5. This paper should be carefully proofread.

Thank you for the suggestion. The revised manuscript has been carefully proofread.

Round 2

Reviewer 2 Report

No other comments.

Author Response

We thank the reviewer for their careful consideration and valuable suggestions for our work.

Reviewer 3 Report

This paper presented a deep learning algorithm for AMC inspired by the residual learning which has remarkable accuracy and great representational ability. A squeeze and excitation network is employed to improve performance. The authors have majorly revised the paper. However, the novelty is still low.

Comments

1.      Although this paper claims a new DL-based AMC method, the discussion in this paper mainly focuses on the residual learning network. What features of the signal are extracted for the network? The mathematical model of the signal features should be clarified.

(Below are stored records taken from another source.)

Neural-network predictions for real and hypothetical materials (not calculations):

CoGaS3 (P321) / ML-r²SCAN+rVV10 / predicted minimum vertical gap between the valence and conduction bands: 1.07 eV
Ta12TcNi2B2C2 (Cm) / ML-r2SCAN / magnetic polarization J: 0.024 T
monoclinic Mo$_{2}$PaUS$_{8}$ (C2/m, no. 12) / ML-HSE06 / magnetic polarization J: 0.053 T
rutile IrO$_{2}$ (110)/cuprite Cu$_{2}$O (111) / ML-r²SCAN+rVV10 with HSE06 band edges (remark: this method failed a lab check) / φ$_{Bp}$: 0.79 eV
monoclinic NiRu$_{2}$Ca$_{6}$ (C2/c, no. 15) / ML-r²SCAN+rVV10 / bulk modulus B: 36 GPa
triclinic C$_{14}$H$_{28}$N$_{4}$O$_{18}$S$_{2}$V$_{2}$ (P$\bar{1}$, no. 2) / ML-r²SCAN+rVV10 / electron effective mass for density of states calculations: 14.9 m_0
cubic Ir (100)/h-YInO$_{3}$ (10$\bar{1}$0) / ML-r²SCAN+rVV10 with HSE06 band edges (remark: this method failed a lab check) / φ$_{Bp}$: 2.76 eV
orthorhombic PtRh$_{2}$Mn (Pnma, no. 62) / ML-r2SCAN / spectral reflectance R(λ) at 550 nm: 68.4 %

1. amorphous Mg<sub>26</sub>Si<sub>18.1</sub>O<sub>43.6</sub>N<sub>12.3</sub>: ML-r²SCAN (remark: a learned potential made the glass) energy of formation (E<sub>form</sub>) -2.48 eV atom⁻¹
2. amorphous Al<sub>23.3</sub>Si<sub>16.2</sub>O<sub>47.2</sub>N<sub>13.3</sub>: ML-r²SCAN (remark: a learned potential made the glass) energy of formation (E<sub>form</sub>) -2.56 eV atom⁻¹
3. amorphous Si<sub>26.8</sub>Sr<sub>7</sub>Y<sub>2.9</sub>O<sub>60.2</sub>N<sub>3.2</sub>: ML-r²SCAN (remark: a learned potential made the glass) energy of formation (E<sub>form</sub>) -2.96 eV atom⁻¹
4. amorphous germanium-arsenic-tellurium (26 at.% Ge, 9 at.% As and 65 at.% Te): ML-r2SCAN+D3 (remark: a learned potential made the glass) energy of formation (E<sub>form</sub>) 0.07 eV atom⁻¹
5. amorphous Si<sub>13.4</sub>Sr<sub>12.2</sub>Al<sub>11</sub>Mg<sub>4.1</sub>O<sub>59.4</sub>: ML-r²SCAN (remark: a learned potential made the glass) energy of formation (E<sub>form</sub>) -3.14 eV atom⁻¹
6. a-Si0.85La0.09Al0.06O1.93: ML-r²SCAN (remark: a learned potential made the glass) energy of formation (E<sub>form</sub>) -3.00 eV atom⁻¹
7. amorphous Ti41Sc34Ta13Si12 oxide: ML-r²SCAN (remark: a learned potential made the glass) energy of formation (E<sub>form</sub>) -3.10 eV atom⁻¹
8. amorphous Si<sub>34.5</sub>Sc<sub>2.6</sub>O<sub>42.8</sub>N<sub>20.1</sub>: ML-r²SCAN (remark: a learned potential made the glass) energy of formation (E<sub>form</sub>) -2.26 eV atom⁻¹
9. amorphous arsenic-tellurium-sulfur (3 at.% As, 17 at.% Te and 80 at.% S): ML-r2SCAN+D3 (remark: a learned potential made the glass) energy of formation (E<sub>form</sub>) 0.08 eV atom⁻¹
10. amorphous Si<sub>30.8</sub>Ta<sub>5.4</sub>O<sub>40.8</sub>N<sub>22.9</sub>: ML-r²SCAN (remark: a learned potential made the glass) energy of formation (E<sub>form</sub>) -2.13 eV atom⁻¹
11. amorphous La61Ta39 oxide: ML-r²SCAN (remark: a learned potential made the glass) energy of formation (E<sub>form</sub>) -3.33 eV atom⁻¹
12. amorphous germanium-silicon-sulfur (19 at.% Ge, 6 at.% Si and 75 at.% S): ML-r2SCAN+D3 (remark: a learned potential made the glass) energy of formation (E<sub>form</sub>) -0.25 eV atom⁻¹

Estimates from a network trained on simulations for materials that may not exist (not first-principles results).

Compound & Symmetry & System & Method & Remark & Result \\
\hline
MgO (magnesium oxide) & Fm-3m & O self-interstitial (O_{i}), in the growth limit that most favours this defect & ML-r²SCAN with HSE06 band edges & further charges may be stable & formation energy with Fermi level in mid gap 3.86 eV \\
AgInSe2 (silver indium selenide) & I-42d & In self-interstitial (In_{i}), in the growth limit that most favours this defect & ML-r²SCAN with HSE06 band edges & further charges may be stable & formation energy with Fermi level in mid gap 1.88 eV \\
ThBeSiO5 & P21/c & Ta substitutional on Th (Ta_{Th}) & an ML model of the study of a defect (r²SCAN, against HSE06's band edges) & further charges may be stable & defect's formation energy in mid-gap, under the growth that favours it 1.48 eV \\
La12EuSc3O24 & R32 & F on O's site, in the growth that favours it most & ML-r²SCAN with HSE06 band edges & further charges may be stable & formation energy with Fermi level in mid gap -1.05 eV \\
Sc2GeTe4 & C2/m & Li on Ge's site & an ML model of the study of a defect (r²SCAN+rVV10, against HSE06's band edges) & further charges may be stable & defect's formation energy in mid-gap, under the growth that favours it -0.30 eV \\
HfNa2Si2O7 & P-1 & Li substitutional on Na (Li_{Na}), in the growth limit that most favours this defect & ML-r²SCAN with HSE06 band edges & further charges may be stable & formation energy with Fermi level in mid gap 0.45 eV \\
ordered Ti0.5Zr0.5O2 & P-4m2 & Sb substitutional on Zr (Sb_{Zr}), in the growth limit that most favours this defect & ML-r²SCAN with HSE06 band edges & further charges may be stable & formation energy with Fermi level in mid gap -0.29 eV \\
orthorhombic Mo3Al2O12 & - & Fe substitutional on Mo (Fe_{Mo}), in the growth limit that most favours this defect & ML-r²SCAN with HSE06 band edges & further charges may be stable & formation energy with Fermi level in mid gap 3.88 eV \\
Crystal  Functional  Remark  n-type Schottky barrier [eV]
LaMg(100)/ZnTe(110)  ML-r2SCAN+rVV10 with HSE06 band edges  this method failed a lab check  0.91
Ir3Si(001)/Ag2SiS3(10-1)  ML-r2SCAN+rVV10 with HSE06 band edges  this method failed a lab check  1.34
TaP(001)/InGaP2(112) [zincblende (110)], fit 3  ML-r2SCAN+rVV10 with HSE06 band edges  this method failed a lab check  1.03
YMg(100)/FeGa3(111)  ML-r2SCAN+rVV10 with HSE06 band edges  this method failed a lab check  0.39
Bi2Ir2O7(100)/SiO2(001) [I-42d]  ML-r2SCAN+rVV10 with HSE06 band edges  this method failed a lab check  3.73
YNi2(110)/Cu2CdGeTe4(110)  ML-r2SCAN+rVV10 with HSE06 band edges  this method failed a lab check  0.20
NiGe(001)/Ca2V2O7(101), fit 2  ML-r2SCAN+rVV10 with HSE06 band edges  this method failed a lab check  0.64
ZrN(100)/Sr3SiO5(101)  ML-r2SCAN+rVV10 with HSE06 band edges  this method failed a lab check  1.35
Tb(0001)/PbI2(0001) [4H polytype]  ML-r2SCAN+rVV10 with HSE06 band edges  this method failed a lab check; 4f levels left out  0.46
Pm-3m ScAl3(110) on R-3c LaAlO3(11-20)  ML-r2SCAN+rVV10 with HSE06 band edges  this method failed a lab check  1.13
Im-3m V(110) on R3m MoS2(0001)  ML-r2SCAN+rVV10 with HSE06 band edges  this method failed a lab check  0.69
Pt(111)/CaAgP(10-10)  ML-r2SCAN+rVV10 with HSE06 band edges  this method failed a lab check  0.10
P63/mmc Dy(10-10) on I-42d CuGaS2(110)  ML-r2SCAN+rVV10 with HSE06 band edges  this method failed a lab check; 4f levels left out  0.74
ZrH2(101)/LiZnP(110)  ML-r2SCAN+rVV10 with HSE06 band edges  this method failed a lab check  0.70
I41md TaAs(001) on P-4m2 AlInAs2(001) [zincblende (100)]  ML-r2SCAN+rVV10 with HSE06 band edges  this method failed a lab check  0.64
Pnnm Pd2B(110) on F-43m CdS(100)  ML-r2SCAN+rVV10 with HSE06 band edges  this method failed a lab check  0.57
PtSe2(0001)/TiS3(10-1)  ML-r2SCAN+rVV10 with HSE06 band edges  this method failed a lab check  0.50
NbC(100)/MgSe2(100)  ML-r2SCAN+rVV10 with HSE06 band edges  this method failed a lab check  1.18
YNi2(110)/tetragonal BaTiO3(100)  ML-r2SCAN+rVV10 with HSE06 band edges  this method failed a lab check  0.10
ScS(100)/KNbO3(100)  ML-r2SCAN+rVV10 with HSE06 band edges  this method failed a lab check  -0.03
I4/mmm TiAl3(101) on R-3m Ba3V2O8(0001)  ML-r2SCAN+rVV10 with HSE06 band edges  this method failed a lab check  0.49
R-3m Pt3Te4(0001) on Pnnm FeSe2(010)  ML-r2SCAN+rVV10 with HSE06 band edges  this method failed a lab check  1.28
Fm-3m NbN(100) on R-3m Sb2Te2Se(0001)  ML-r2SCAN+rVV10 with HSE06 band edges  this method failed a lab check  -0.50
NiGe(101)/CeO2(110)  ML-r2SCAN+rVV10 with HSE06 band edges  this method failed a lab check  0.79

Approximate values from a learned model for known or invented materials (not calculations).

ML-HSE06 run on ZrMoO3F4 (P1, No. 1) finished: estimated band gap Eg = 4.63 eV
ML-DD-r2SCANH with spin-orbit coupling run on Be4SiN4 (Pc, No. 7) finished: estimated band gap Eg = 6.50 eV
ML-HSE06 run on Rb6Te2O9 (C2/c, No. 15) finished: estimated band gap Eg = 3.39 eV
ML-HSE06 run on V4ScGd3O16 (F-43m, No. 216) finished: estimated band gap Eg = 4.39 eV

Machine-learning estimates for possibly hypothetical materials

[ML-r2SCAN] Ba2Zn4GaMg3 (P-3): imaginary dielectric function ε2(633 nm) = 15.5
[ML-r²SCAN+rVV10] barium magnesium telluride (BaMgTe4) (P4/nbm, tetragonal): effective mass of conduction electrons within the a–b plane = 0.35 m_e
[ML-r2SCAN] BaCa2NdHfNi6 (I4mm): reflectance at the dip = 45.9 %
[ML-r2SCAN] Cd2ZnSnSe4 (I-4), neutral Se vacancy: total magnetic moment change ΔM upon vacancy formation = -0.001 μB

| Formula | Symmetry | System | Theory | Remark | Result |
|---|---|---|---|---|---|
| β-Al1.25Ga0.75O3/β-Al1.25In0.5Ga0.25O3 on β-Al0.5In0.25Ga1.25O3(010) | - | - | an ML model of a dielectric-dependent hybrid+SOC | this method failed a lab check | band offset CBM(β-Al1.25In0.5Ga0.25O3) − CBM(β-Al1.25Ga0.75O3) -0.9 eV |
| ordered K0.5Na0.5AcN2H2 | Cm, no. 8 | - | ML-r2SCAN | - | ε_∞ 4.3 |
| SrPtGa | P213 | (100) surface | ML-r²SCAN+rVV10 | - | WF 3.2 eV |
| ordered Cs0.5Li0.5ClF4 | C2/m, no. 12 | F vacancy | ML-DD-RSH-CAM | further charges may be stable | charge-state transition level (0/-) referenced to the VBM 6.5 eV |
crystal, space group, theory, plasma frequency [eV]
YRh5P3, P21/m, ML-r2SCAN meta-GGA, 2.3
Pb3Zr5Se, "P63/mcm, No. 193", ML-r2SCAN meta-GGA, 2.3
Ga2TaTm3C2, "P3m1, No. 156", ML-r2SCAN meta-GGA, 3.8
AgPSe2, "P4mm, No. 99", ML-r2SCAN meta-GGA, 1.5
AgPd2Ba4, "Cm, No. 8", ML-r2SCAN meta-GGA, 2.0
Ru3Nb, "P63/mmc, No. 194", ML-r2SCAN meta-GGA, 5.3
Sc6SiS2, P-62m, ML-r2SCAN meta-GGA, 1.9
Pt5Mg4Y, "P4/mmm, No. 123", ML-r2SCAN meta-GGA, 5.9
SnGaZn2Ba, "P4/nmm, No. 129", ML-r2SCAN meta-GGA, 4.7
VTi6Cu, R3, ML-r2SCAN meta-GGA, 1.8
Pt5Pd6Fe, "Immm, No. 71", ML-r2SCAN meta-GGA, 5.0
NiCuGa7Lu3Ca2, "Imm2, No. 44", ML-r2SCAN meta-GGA, 3.2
Approximate values from a learned model for possibly hypothetical materials (not first-principles results)

cubic K$_2$Te(111) on a hexagonal AlN(10$\bar{1}$0) substrate | ML-r2SCAN+rVV10 | potential step due to the interface dipole -1.9 eV
Fm-3m Mg2Sn(111) on P-4m2 Ga2AsP(100) [zincblende (110)] | ML-r2SCAN+rVV10 | potential step due to the interface dipole -1.5 eV
hexagonal NdGa$_2$(0001) on a cubic CaF$_2$(110) substrate | ML-r2SCAN+rVV10 | potential step due to the interface dipole 2.3 eV
tetragonal PdSe(110) on a hexagonal MoSe$_2$(0001) substrate | ML-r2SCAN+rVV10 | potential step due to the interface dipole 0.4 eV
hexagonal PtSb(10$\bar{1}$1) on an orthorhombic CaNb$_2$O$_6$(010) substrate, lattice match 2 | ML-r2SCAN+rVV10 | potential step due to the interface dipole 0.0 eV
cubic CdTe(110) on a cubic AgI(110) substrate | ML-r2SCAN+rVV10 | potential step due to the interface dipole -0.3 eV
hexagonal BN(0001) on a cubic SnF$_3$(100) substrate | ML-r2SCAN+rVV10 | potential step due to the interface dipole -0.1 eV
cubic HfMo$_2$(111) on a monoclinic In$_2$Si$_2$O$_7$(110) substrate | ML-r2SCAN+rVV10 | potential step due to the interface dipole -0.1 eV
rhombohedral AgScO$_2$(01$\bar{1}$2) on a tetragonal K$_2$MgH$_4$(001) substrate, lattice match 2 | ML-r2SCAN+rVV10 | potential step due to the interface dipole 1.7 eV
Pmc21 ScAlN2(110) [wurtzite (10-10)] on R-3m Ba3V2O8(0001), fit 2 | ML-r2SCAN+rVV10 | potential step due to the interface dipole 2.6 eV
hexagonal MoP(10$\bar{1}$0) on a rhombohedral MgCO$_3$(10$\bar{1}$4) substrate | ML-r2SCAN+rVV10 | potential step due to the interface dipole 0.5 eV
orthorhombic TlAgTe(001) on a cubic Lu$_2$O$_3$(110) substrate | ML-r2SCAN+rVV10 | potential step due to the interface dipole 1.1 eV
orthorhombic CaPtO$_3$(011) on a tetragonal Ga$_2$AsP(100) [zincblende (110)] substrate | ML-r2SCAN+rVV10 | potential step due to the interface dipole 0.6 eV
cubic NaCl(100) on a tetragonal Ba$_2$ZnN$_2$(110) substrate | ML-r2SCAN+rVV10 | potential step due to the interface dipole 0.5 eV
trigonal Ge$_3$N$_4$(10$\bar{1}$0) on a cubic SrCl$_2$(111) substrate | ML-r2SCAN+rVV10 | potential step due to the interface dipole 0.2 eV
Pm-3m KMgH3(110) on F-43m CuI(110) | ML-r2SCAN+rVV10 | potential step due to the interface dipole -1.1 eV
orthorhombic AuSn$_4$(010) on a cubic PbS(100) substrate | ML-r2SCAN+rVV10 | potential step due to the interface dipole 0.4 eV
orthorhombic TaB(001) on a cubic BaO(100) substrate | ML-r2SCAN+rVV10 | potential step due to the interface dipole 2.8 eV
orthorhombic CaMnO$_3$(001) on a cubic La$_2$Zr$_2$O$_7$(110) substrate | ML-r2SCAN+rVV10 | potential step due to the interface dipole 0.7 eV
tetragonal MgAs$_4$(100) on a rhombohedral Bi$_2$Se$_3$(0001) substrate | ML-r2SCAN+rVV10 | potential step due to the interface dipole -0.2 eV
F-43m ZnS(100) on Pa-3 PtAs2(100) | ML-r2SCAN+rVV10 | potential step due to the interface dipole 0.0 eV
hexagonal Sc$_2$O$_2$S(0001) on a cubic LaAlO$_3$(110) substrate | ML-r2SCAN+rVV10 | potential step due to the interface dipole 0.2 eV
cubic AgCl(100) on an orthorhombic AlGaN$_2$(010) [wurtzite (10-10)] substrate | ML-r2SCAN+rVV10 | potential step due to the interface dipole -0.6 eV
cubic NaBr(100) on a rhombohedral Tl$_2$O(0001) substrate | ML-r2SCAN+rVV10 | potential step due to the interface dipole -0.2 eV
orthorhombic KO(110) on an orthorhombic Sc$_2$Se$_3$(001) substrate | ML-r2SCAN+rVV10 | potential step due to the interface dipole -2.7 eV
P21/m HfTe3(001) on I-42d CuBS2(110) | ML-r2SCAN+rVV10 | potential step due to the interface dipole -0.1 eV
Pm-3m KZnF3(110) on Pn-3m Cu2O(110) | ML-r2SCAN+rVV10 | potential step due to the interface dipole 0.1 eV
Pnma CaTiO3(010) on Pmc21 ScAlN2(110) [wurtzite (10-10)] | ML-r2SCAN+rVV10 | potential step due to the interface dipole 0.7 eV
P63/mmc BN(0001) on R-3 CaPtF6(01-12) | ML-r2SCAN+rVV10 | potential step due to the interface dipole -0.3 eV
Cc Cu2SnS3(010) on P-3m1 ZrSe2(0001) | ML-r2SCAN+rVV10 | potential step due to the interface dipole -0.2 eV
film of rhombohedral lithium cobalt oxide (10-14) on chalcopyrite magnesium germanium arsenide (001) | ML-r2SCAN+rVV10 | potential step due to the interface dipole -0.7 eV
tetragonal LaOF(101) on a cubic La$_2$O$_3$(110) substrate | ML-r2SCAN+rVV10 | potential step due to the interface dipole 1.3 eV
A fitted model's guesses for real and hypothetical materials (not simulated directly)

Within ML-r2SCAN and r2SCAN+rVV10, Ba2GaS5Y (No. 2) is found to have a static permittivity of 12.0.

Within ML-DFT (r2SCAN), AuCs2FrHgSe3 (No. 127) is found to have a static permittivity of 9.1.

Mg2YW2O8(AsO4) (I41/a) was studied in ML-DFT (r2SCAN), where its static permittivity equals 14.0.

Bi3LiS5 (No. 12) was studied in ML-r2SCAN+rVV10, where its static permittivity equals 109.

PS4V (No. 2) was studied in ML-r2SCAN+rVV10 and PBEsol+U, where its static permittivity equals 8.8.

CeCs2O3 (No. 36) was studied in ML-r2SCANh, where its static permittivity equals 11.9.

Ba2BiInS5 (Cmc21) was studied in ML-r2SCAN and r2SCAN+rVV10, where its static permittivity equals 22.0.

BiGd3O24Pd6V4Zn2 (No. 2) was studied in ML-DFT (r2SCAN), where its static permittivity equals 18.3.

Within ML-r2SCAN+rVV10, Ag2CdSnS4 (I-42m) is found to have a static permittivity of 9.7.

Within ML-DFT (r2SCAN), RaTiO3 (Pm-3m) is found to have a static permittivity of 137.

Within ML-r2SCAN and r2SCAN+rVV10, Ba2CdS6U (No. 12) is found to have a static permittivity of 19.8.

O7Ru2Si (No. 87) was studied in ML-r2SCANh, where its static permittivity equals 24.1.

Within ML-r2SCAN and r2SCAN+rVV10, In2S3SeZn (No. 1) is found to have a static permittivity of 9.2.

La2Nb2O9Sr (No. 36) was studied in ML-HSEsol, where its static permittivity equals 63.8.

Within ML-r2SCANh, InTa(PO4)2 (C2/m) is found to have a static permittivity of 18.9.

Within ML-HSEsol, P8Si4SrZn3 (No. 1) is found to have a static permittivity of 13.5.

Within ML-DFT (r2SCAN), InP3RaTh (No. 63) is found to have a static permittivity of 22.7.

C2H5NaN3O3PS2 (No. 2) was studied in ML-r2SCAN and r2SCAN+rVV10, where its static permittivity equals 4.79.

Within ML-r2SCAN and r2SCAN+rVV10, GaLa3Te6 (No. 36) is found to have a static permittivity of 14.6.

Cu2Ga3O6Rb (No. 3) was studied in ML-r2SCAN and r2SCAN+rVV10, where its static permittivity equals 8.6.

Within ML-r2SCAN0, Hf2O6Si (No. 98) is found to have a static permittivity of 11.2.

Na4LaPa2F17 (C2/c) was studied in ML-DFT (r2SCAN), where its static permittivity equals 9.6.

Mg4RuO5 (I4/m) was studied in ML-DFT (r2SCAN), where its static permittivity equals 12.2.

AsPRu (No. 14) was studied in ML-DFT (r2SCAN), where its static permittivity equals 29.0.

Within ML-r2SCAN+U, with HSE06's ε∞, Li2Mn2(SO4)3 (Pbcn) is found to have a static permittivity of 7.2.

Within ML-r2SCAN+rVV10, Ge2Nd2PbSe8 (No. 15) is found to have a static permittivity of 19.2.

As2K2Ti (No. 72) was studied in ML-r2SCAN+rVV10, where its static permittivity equals 14.2.

C4H6N2O4 (No. 2) was studied in ML-hybrid DFT (HSE06), where its static permittivity equals 4.12.

Within ML-r2SCAN and r2SCAN+rVV10, CaCd2Te3 (No. 164) is found to have a static permittivity of 24.0.

PrTiF7 (P21) was studied in ML-DFT (r2SCAN), where its static permittivity equals 9.0.

BaLaSbTe (No. 160) was studied in ML-r2SCAN and r2SCAN+rVV10, where its static permittivity equals 18.7.

Within ML-hybrid DFT (HSE06), O6RuTe2 (No. 14) is found to have a static permittivity of 10.5.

2.      The performance of the proposed algorithm should be compared to the traditional FB-based AMC approaches in accuracy and computational complexity.

Author Response

1.     Although this paper claims a new DL-based AMC method, the discussion in this paper mainly focuses on the residual learning network. What features of the signal are extracted for the network? The mathematical model of the signal features should be clarified.

We would like to thank the reviewer for raising this concern. The architecture of the proposed design is such that it tries to learn the most representative features while enforcing a classification constraint. To emphasize this point in more understandable fashion, in the revised manuscript we provided the visualization for the tSNE embedding of the proposed model. Moreover, the motivation of using residual and squeeze and excitation blocks, and their feature extraction capabilities have been highlighted in the revised manuscript. 
Please refer to Section 3.2.1, Pages 8-9, Lines 323-342.

2.      The performance of the proposed algorithm should be compared to the traditional FB-based AMC approaches in accuracy and computational complexity.

Thank you for your comment. In the revised manuscript, a comparison of the proposed method with the traditional FB based methods have been added. 
Please refer to Figure. 7, in Section 4.2, Pages 10-11, Lines 388-393.